The irony of showing a luxury-fashion collection in a country isolated from modern consumerism was apparently lost on Karl Lagerfeld, who presented his Chanel Resort 2017 collection in Havana last May. He noted that while there was no “fashion” as Westerners know it in Cuba, there was plenty of singular style to be fetishized. “Here, you can really wear jewelry,” he told New York. “Here you can smile whenever you want. It is adorable.”
Toothless smiles are considerably less “adorable” in Paris or New York. But in Old Havana, they’re as charming as the city's decrepit neo-classical buildings and colorful cars.
Despite fetishizing Cuba’s poverty, Lagerfeld redeemed himself when he admitted: “But of course, what do I know about Cuba? It is very childish, my idea.”
To be sure, there’s nothing wrong with Lagerfeld bringing couture to Cuba, along with a troop of fashion A-listers and stars from Gisele Bündchen to Vin Diesel.
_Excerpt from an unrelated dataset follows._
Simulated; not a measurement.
{"formula": "InTaF6", "space_group": "P1", "property": "refractive index and optical absorption", "method": {"name": "r²SCAN by independent particles, moved to HSE06's gap, without excitons, local fields, phonons or spin–orbit coupling", "program": "dft", "known_error": "In our tests on 54 crystals with direct gaps over 1.2 eV, it missed the refractive index measured below the gap by 3% on average, while Abbe numbers were about a quarter too high, and absorption near the edge was often only half the measured."}, "notes": ["The onsets share the error of HSE06's gap. We have no test on such crystals, and in our tests on other compounds of early transition metals HSE06 was usually wider than the measured gap, mostly an edge of absorption, by 0.4 to 1.0 eV.", "Coordinates of k are in the reciprocal axes of the conventional cell.", "The remaining notes are on the crystal's structure and ground state.", "The gap of a halide in r²SCAN is typically 25 to 35% too narrow, by our tests.", "With spin–orbit coupling a gap in r²SCAN is usually too narrow, so it needn't be nearer the real one than the gap without."], "caution": "Some of these results are doubtful; see the notes after them.", "values": {"refractive_index_at_long_wavelengths": 1.68, "electronic_permittivity": 2.82, "refractive_index_at_589_nm": 1.71, "refractive_index_at_589_nm_by_polarisation": {"at 35° from c": 1.7, "at 34° from b": 1.7, "at 59° from c": 1.73}, "birefringence_at_long_wavelengths": 0.027, "birefringence_at_589_nm": 0.031, "abbe_number": 30, "onset_of_direct_absorption_at_1_per_μm_eV": 4.9, "onset_above_band_gap_eV": 0.06, "onset_of_direct_absorption_at_10_per_μm_eV": 5.12, "direct_absorption_at_589_nm_per_μm": 0, "efficiency_of_an_ideal_solar_cell_0.5_μm_thick_by_direct_absorption_percent": 0.0}, "structure": {"cell": {"a": 5.101, "b": 5.101, "c": 5.106, "alpha": 95.93, "beta": 95.88, "gamma": 95.68}, "sites": [["In", "1a", 0, 0, 0], ["Ta", "1a", 0.5097, 0.5145, 0.4759], ["F", "1a", 0.1985, 0.3135, 0.5531], ["F", "1a", 0.3128, 0.6034, 0.1644], ["F", "1a", 0.4264, 0.8262, 0.6745], ["F", "1a", 0.597, 0.2031, 0.2762], ["F", "1a", 0.7113, 0.4345, 0.787], ["F", "1a", 0.8211, 0.7119, 0.3859]], "relaxed_in": "r²SCAN", "starting_structure": "a guess, made by putting other elements into another crystal's structure, and relaxing or resizing it with learned potentials"}, "ground_state": {"method": "r²SCAN", "program": "dft", "energy_above_hull_meV_per_atom": 0, "magnetic_order": "none"}, "notes_on_the_results": {"notes": ["Every transition is moved up by 0.78 eV, which makes the least direct gap 4.90 eV, as in HSE06. The band gap in HSE06 is 4.85 eV, and without phonons nothing is absorbed between the two.", "The transition across r²SCAN's least direct gap, at the zone-boundary point k = (0.5, 0.5, −0.5), is allowed: its Kane energy 2|p|²/m is 1.23 eV, as a mean over polarisations. That is summed over the 3 transitions within about 0.03 eV of the lowest.", "The polarisations' onsets lie close together: their spread, from where one reaches 1 per μm to where all do, is 0.01 eV.", "Up to 12 eV, the mean ε₂, smoothed by 0.1 eV, has 6 peaks, of which the lowest in energy and the most prominent are 1.8 at 5.3 eV, 4.6 at 6.6 eV, 3.3 at 7.1 eV and 7.0 at 8.5 eV.", "Spin–orbit coupling, which is left out, narrows the least direct gap by 0.14 eV, and may move the onsets by as much."]}, "run_times": {"this_property": ["HSE06 single point with band energies (8 atoms, 40 k-points, bands at 4 k-points): 19 s on 16 vCPUs (AMD EPYC).", "r²SCAN single point with independent-particle optics, 2 runs (8 atoms, 128 k-points): 31 s (1 k-point for the optics, 21 empty bands) and 8.2 min (33 empty bands, k·p interpolation between the k-points) on 4 vCPUs (AMD EPYC).", "Together these used 40 vCPU-minutes."]}}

Nor is there anything wrong with Western tourists Instagramming photos of themselves next to pastel pink Chevrolets.
Bringing different cultures to Cuba is of course a good thing, and tourism is good for the economy—though Cuba’s economy can’t survive on tourism alone and has suffered since its regional benefactor, Venezuela, has been in economic freefall.
“For the first time in decades, Cubans are dealing with power outages and transportation shortages,” NPR reported in September. Tourism is up, but “they just don’t have the infrastructure to really get at all that money.”
There’s nothing wrong with the exchange of ideas through high-fashion shows, but Cuba needs goods—not couture—to be exchanged in order to build up its infrastructure.
The only problem with the Kardashians et al. seeing the island and its old cars as Instagram bait is that it casts Cuba in a patina of sentimental filters, obscuring the realities of life there.
Cuba is a beautiful place, but the fancy tourists don’t need a vacation on the island as much as they need a lesson—and they’re not going to get it on the tourist route advertised in brochures.